- _Problem to solve_:
Could you retype the entries exactly as they are?

Available records below:

Simulation summary

NiAs-type magnesium selenide; PBEsol+D4 (remark: without LO-TO splitting); highest zone-center phonon: 376 cm-1
magnesium tin nitride (MgSnN₂) (space group I4̄2d); PET-MAD-S 1.6 (machine-learned potential) (remark: without LO-TO splitting); highest zone-center phonon: 649 cm-1
ThSiSe (space group I4/mmm); r2SCAN meta-GGA (remark: without LO-TO splitting); highest zone-center phonon: 313 cm-1
cubic dicalcium stannide; PET-OMAD-S (machine-learned potential) (remark: without LO-TO splitting); highest zone-center phonon: 164 cm-1
sodium iron sulfide NaFeS₃ (space group R3̄); r2SCAN meta-GGA (remark: without LO-TO splitting); highest zone-center phonon: 424 cm-1
sodium tetrahydroaluminate (NaAlH₄) (space group Cmcm), on the lattice of NaGaH4; r2SCAN meta-GGA (remark: without LO-TO splitting); highest zone-center phonon: 1868 cm-1 [expt.: unstrained NaAlH4 (I41/a): highest zone-centre phonon 1762 cm⁻¹ (Raman)]
MgCdSSe (space group P4/mmm); WC (remark: without LO-TO splitting); highest zone-center phonon: 236 cm-1
silver copper iodide AgCu₂I₄ (space group P4̄2m), -2.4% biaxial strain in the (001) plane; PET-MAD-S 1.6 (machine-learned potential) (remark: without LO-TO splitting); highest zone-center phonon: 171 cm-1
LuMo₅ intermetallic (space group P4/mmm), +0.5% uniaxial strain along [100]; DFT (PBEsol) (remark: without LO-TO splitting); highest zone-center phonon: 262 cm-1
Ra₂YSbO₆ (space group Fm3̄m); r2SCAN meta-GGA (remark: without LO-TO splitting); highest zone-center phonon: 722 cm-1
LiSr₂AsO (space group P4/mmm); DFT (PBEsol) (remark: without LO-TO splitting); highest zone-center phonon: 347 cm-1
tetrachloroplumbane (PbCl₄) (space group I4̄2m), at 6 GPa; sX-LDA (remark: without LO-TO splitting); highest zone-center phonon: 380 cm-1
Ba₂SrSeO₆ (space group Fm3̄m); r2SCAN meta-GGA (remark: without LO-TO splitting); highest zone-center phonon: 725 cm-1
strontium magnesium sulfide Sr₅MgS₆ (space group C2/m), +1.2% uniaxial strain along [010]; PET-OMat-S (machine-learned potential) (remark: without LO-TO splitting); highest zone-center phonon: 255 cm-1
gallium bismuth arsenide Ga₂BiAs (space group P4̄m2); DFT (PBEsol) (remark: without LO-TO splitting); highest zone-center phonon: 223 cm-1
scandium tin phosphide Sc₂SnP (space group Cmcm), on the lattice of Sc2GaP; PET-OMat-S (machine-learned potential) (remark: without LO-TO splitting); highest zone-center phonon: 397 cm-1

End of Available records.

- _Answer box_:
Simulation summary

NiAs-type magnesium selenide; PBEsol+D4 (remark: without LO-TO splitting); highest zone-center phonon: 376 cm-1
magnesium tin nitride (MgSnN₂) (space group I4̄2d); PET-MAD-S 1.6 (machine-learned potential) (remark: without LO-TO splitting); highest zone-center phonon: 649 cm-1
ThSiSe (space group I4/mmm); r2SCAN meta-GGA (remark: without LO-TO splitting); highest zone-center phonon: 313 cm-1
cubic dicalcium stannide; PET-OMAD-S (machine-learned potential) (remark: without LO-TO splitting); highest zone-center phonon: 164 cm-1
sodium iron sulfide NaFeS₃ (space group R3̄); r2SCAN meta-GGA (remark: without LO-TO splitting); highest zone-center phonon: 424 cm-1
sodium tetrahydroaluminate (NaAlH₄) (space group Cmcm), on the lattice of NaGaH4; r2SCAN meta-GGA (remark: without LO-TO splitting); highest zone-center phonon: 1868 cm-1 [expt.: unstrained NaAlH4 (I41/a): highest zone-centre phonon 1762 cm⁻¹ (Raman)]
MgCdSSe (space group P4/mmm); WC (remark: without LO-TO splitting); highest zone-center phonon: 236 cm-1
silver copper iodide AgCu₂I₄ (space group P4̄2m), -2.4% biaxial strain in the (001) plane; PET-MAD-S 1.6 (machine-learned potential) (remark: without LO-TO splitting); highest zone-center phonon: 171 cm-1
LuMo₅ intermetallic (space group P4/mmm), +0.5% uniaxial strain along [100]; DFT (PBEsol) (remark: without LO-TO splitting); highest zone-center phonon: 262 cm-1
Ra₂YSbO₆ (space group Fm3̄m); r2SCAN meta-GGA (remark: without LO-TO splitting); highest zone-center phonon: 722 cm-1
LiSr₂AsO (space group P4/mmm); DFT (PBEsol) (remark: without LO-TO splitting); highest zone-center phonon: 347 cm-1
tetrachloroplumbane (PbCl₄) (space group I4̄2m), at 6 GPa; sX-LDA (remark: without LO-TO splitting); highest zone-center phonon: 380 cm-1
Ba₂SrSeO₆ (space group Fm3̄m); r2SCAN meta-GGA (remark: without LO-TO splitting); highest zone-center phonon: 725 cm-1
strontium magnesium sulfide Sr₅MgS₆ (space group C2/m), +1.2% uniaxial strain along [010]; PET-OMat-S (machine-learned potential) (remark: without LO-TO splitting); highest zone-center phonon: 255 cm-1
gallium bismuth arsenide Ga₂BiAs (space group P4̄m2); DFT (PBEsol) (remark: without LO-TO splitting); highest zone-center phonon: 223 cm-1
scandium tin phosphide Sc₂SnP (space group Cmcm), on the lattice of Sc2GaP; PET-OMat-S (machine-learned potential) (remark: without LO-TO splitting); highest zone-center phonon: 397 cm-1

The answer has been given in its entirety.